Receiver Operating Characteristic (ROC) curve chart for Fit Binary Logistic Model and Binary Logistic Regression

Training data or no validation

For the chart for a training data set, each point on the chart represents a distinct fitted event probability. The highest event probability is the first point on the chart and appears leftmost. The other terminal nodes are in order of decreasing event probability.

Use the following process to find the x- and y-coordinates for the chart.

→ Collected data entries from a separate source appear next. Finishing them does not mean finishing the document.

Simulation summary

MnCaSiS4 (C2/c) / r2SCAN meta-GGA / ΔE_f -1.30 eV per atom
V3B4 (P42/nmc) / r2SCAN meta-GGA / ΔE_f -0.88 eV per atom; vs observed: V3B4 (Immm): formation enthalpy -486.6 kJ/mol, or -0.72047 eV/atom (298 K)
WInN2 (P63/mmc) / DFT (PBEsol) / ΔE_f -0.13 eV per atom
ScYCa4N4 (P3m1) / r2SCAN meta-GGA / ΔE_f -1.31 eV per atom
Sb2Te3 (P63mc) / r2SCAN+rVV10 / ΔE_f -0.13 eV per atom; vs observed: Sb2Te3 (rhombohedral, R-3m): formation enthalpy -56.5 kJ/mol (298 K)
BeY6I12 (P-1) / r2SCAN meta-GGA / ΔE_f -1.35 eV per atom
Mg2La8P3S6 (R-3m) / r2SCAN+rVV10 / ΔE_f -2.06 eV per atom
Be2Nd2O5 (C2/c) / r2SCAN meta-GGA / ΔE_f -3.32 eV per atom
Ta2Sc5B12 (Immm) / r2SCAN meta-GGA / ΔE_f -0.86 eV per atom
ordered Ge0.5Si3.5As3 (C2/m) / r2SCAN0 / ΔE_f -0.10 eV per atom
AuTa2C (P63/mmc) / DFT (PBEsol) / ΔE_f -0.50 eV per atom
Zr4O7F (P-43m) / r2SCAN meta-GGA / ΔE_f -3.56 eV per atom
TiNbB4 (Immm) / r2SCAN meta-GGA / ΔE_f -0.96 eV per atom
Ga2BaLi2O2N2 (P42/m) / DFT-LDA / ΔE_f -1.62 eV per atom
Cu3Rb2Se3 (Cmcm) / r2SCAN+rVV10 / ΔE_f -0.61 eV per atom
Be3ZnTe4 (I-42m) / r2SCAN meta-GGA / ΔE_f -0.48 eV per atom
ordered GaSe0.5S0.5 (P63mc) / HSE06+D3 / ΔE_f -0.71 eV per atom
LiMgCuSn (F-43m) / HSE06 hybrid DFT / ΔE_f -0.27 eV per atom
Cd(IO3)2 (P21) / r2SCAN+rVV10 / ΔE_f -0.64 eV per atom
Be5Si2N6 (Cm), no spin / HSE06 hybrid DFT / ΔE_f -1.20 eV per atom
MgP2N4 (I-42d) / r2SCAN meta-GGA / ΔE_f -0.65 eV per atom
WMoO4H2 (P-1) / r2SCAN+U / ΔE_f -1.51 eV per atom
Ta5As4Se (P-6m2) / DFT (PBEsol) / ΔE_f -0.59 eV per atom
BeNi14Ge5 (P4/nmm) / r2SCAN meta-GGA / ΔE_f -0.24 eV per atom
Ac2OTe4 (Amm2) / vdW-DF3-opt2 / ΔE_f -1.68 eV per atom
RuLaB4 (Pbam) / r2SCAN meta-GGA / ΔE_f -0.52 eV per atom
CaLi2Te2 (P-3m1), ISPIN = 1 / r2SCAN meta-GGA / ΔE_f -1.49 eV per atom
Nb2Au3Cu3Te8 (R3m) / r2SCAN meta-GGA / ΔE_f -0.33 eV per atom
Mg2Zn2GaAsSe4 (R3m) / r2SCAN meta-GGA / ΔE_f -0.99 eV per atom
Al4ZnAs4S (R3m) / r2SCAN meta-GGA / ΔE_f -0.69 eV per atom
Pd2ZrIn (Fm-3m) / r2SCAN meta-GGA / ΔE_f -0.75 eV per atom
Ba3W2O9 (R-3c) / r2SCAN meta-GGA / ΔE_f -2.92 eV per atom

Simulation summary

* Ru2Al3 (space group I4/mmm), pressurized to 7.5 GPa: CHGNet 0.3.0 (machine-learned potential) average volume per atom 13.3 Å^3/atom
* ordered Sn2Ge0.5Si0.5C (space group Pm), [100] axis strained uniaxially by +3%: GGA-PBEsol average volume per atom 22.3 Å^3/atom
* FePt6Ni (space group P4/mmm): SCAN magnetization M 0.78 μB per atom
* NaCaTlSn (space group F-43m): rev-vdW-DF2 (remark: without LO-TO splitting) ω_max(Γ) 162 cm^-1
* La6Co2Pd (space group P-31m): GGA-PBEsol elastic constant C33 34.38 GPa, elastic constant C44 7.47 GPa, Hill-averaged Poisson ratio 0.301, longitudinal sound velocity vl (polycrystalline) 2.321 km s⁻¹, shear sound speed (polycrystalline) 1.239 km s⁻¹, θD from elastic constants 132.4 K
* W6Fe7 (space group R-3m): TASK magnetization M 1.25 μB per atom
* CmPd3 (space group Pm-3m): GGA-PBEsol density of electronic states g(E) within roughly 0.4 eV on either side of the Fermi level 0.610 states/eV per atom, largest on-site spin moment 6.611 Bohr magnetons
* Sb4TeSe3I4 (space group P3m1): LDA (remark: without LO-TO splitting) ω_max(Γ) 197 cm^-1
* LiNaSO4 (space group I-4): B1WC theoretical bandgap 7.39 eV
* RbMnVF6 (space group P312): PBEsol+DMFT largest long-lived d-shell local moment in the paramagnetic state 4.914 Bohr magnetons, maximum instantaneous local moment of a d shell 4.922 Bohr magnetons
* Yb2AgAuIn4 (space group Amm2), +3% uniaxial strain along [010], other dimensions held: HSE theoretical bandgap 0.00 eV
* Ni7GaAs2 (space group I4/mmm): GGA-PBEsol R(589 nm) 63.31 %, refractive index at 589 nm 2.128, imaginary part of the refractive index at 589 nm 3.663, refractive index at 193 nm 1.612, imaginary part of the refractive index at 193 nm 1.852
* Zr4AgIn3 (space group P4/mmm): rVV10 (remark: doubtful: it includes the strain energy of another functional's geometry) E_form -0.21 eV atom⁻¹
* ordered Ga0.8Al0.2As0.4Sb0.6 (space group Imm2): HSE distance from As to its farthest first-shell neighbor 2.514 angstrom
* Sc2SbSe (space group R-3m), on the lattice of Sc2SbTe: WC density of electronic states g(E) within roughly 0.2 eV on either side of the Fermi level 0.585 states/eV per atom, mean Fermi velocity ⟨vF⟩ 4.246 10⁵ m/s
* GeSb6S10 (space group R-3m), pressurized to 0.5 GPa: vdW-DF-C09 theoretical minimum direct energy gap 0.370 eV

Use every event probability as a threshold. For a specific threshold, cases with estimated event probability greater than or equal to the threshold get 1 as the predicted class, 0 otherwise. Then, you can form a 2x2 table for all cases with observed classes as rows and predicted classes as columns to calculate the false positive rate and the true positive rate for each event probability. The false positive rates are the x-coordinates for the chart. The true positive rates are the y-coordinates.

For example, suppose the following table summarizes a model with two, 2-level categorical predictors. These predictors give four distinct event probabilities, which are rounded to 2 decimal places:

A: Order	B: Predictor 1	C: Predictor 2	D: Number of events	E: Number of nonevents	F: Number of trials	G: Threshold (D/F)
1	1	1	18	12	30	0.60
2	1	2	25	42	67	0.37
3	2	1	12	44	56	0.21
4	2	2	4	32	36	0.11
Totals			59	130	189

The following are the corresponding four tables with their respective false positive rates and true positive rates rounded to 2 decimal places:

Table 1. Threshold = 0.60.
False positive rate = 12 / (12 + 118) = 0.09

True positive rate = 18 / (18 + 41) = 0.31
		Predicted
		event	nonevent
Observed	event	18	41
Observed	nonevent	12	118

Table 2. Threshold = 0.37.
False positive rate = (12 + 42) / 130 = 0.42

True positive rate = (18 + 25) / 59 = 0.73
		Predicted
		event	nonevent
Observed	event	43	16
Observed	nonevent	54	76

Table 3. Threshold = 0.21.
False positive rate = (12 + 42 + 44) / 130 = 0.75

True positive rate = (18 + 25 + 12) / 59 = 0.93
		Predicted
		event	nonevent
Observed	event	55	4
Observed	nonevent	98	32

Table 4. Threshold = 0.11.
False positive rate = (12 + 42 + 44 + 32) / 130 = 1

True positive rate = (18 + 25 + 12 + 4) / 59 = 1
		Predicted
		event	nonevent
Observed	event	59	0
Observed	nonevent	130	0

Separate test data set

Use the same steps as the training data set procedure, but calculate the event probability from the cases for the test data set.

Test with k-fold cross-validation

Use the same steps as the training data set procedure, but calculate the event probabilities from the cases for the cross-validated data.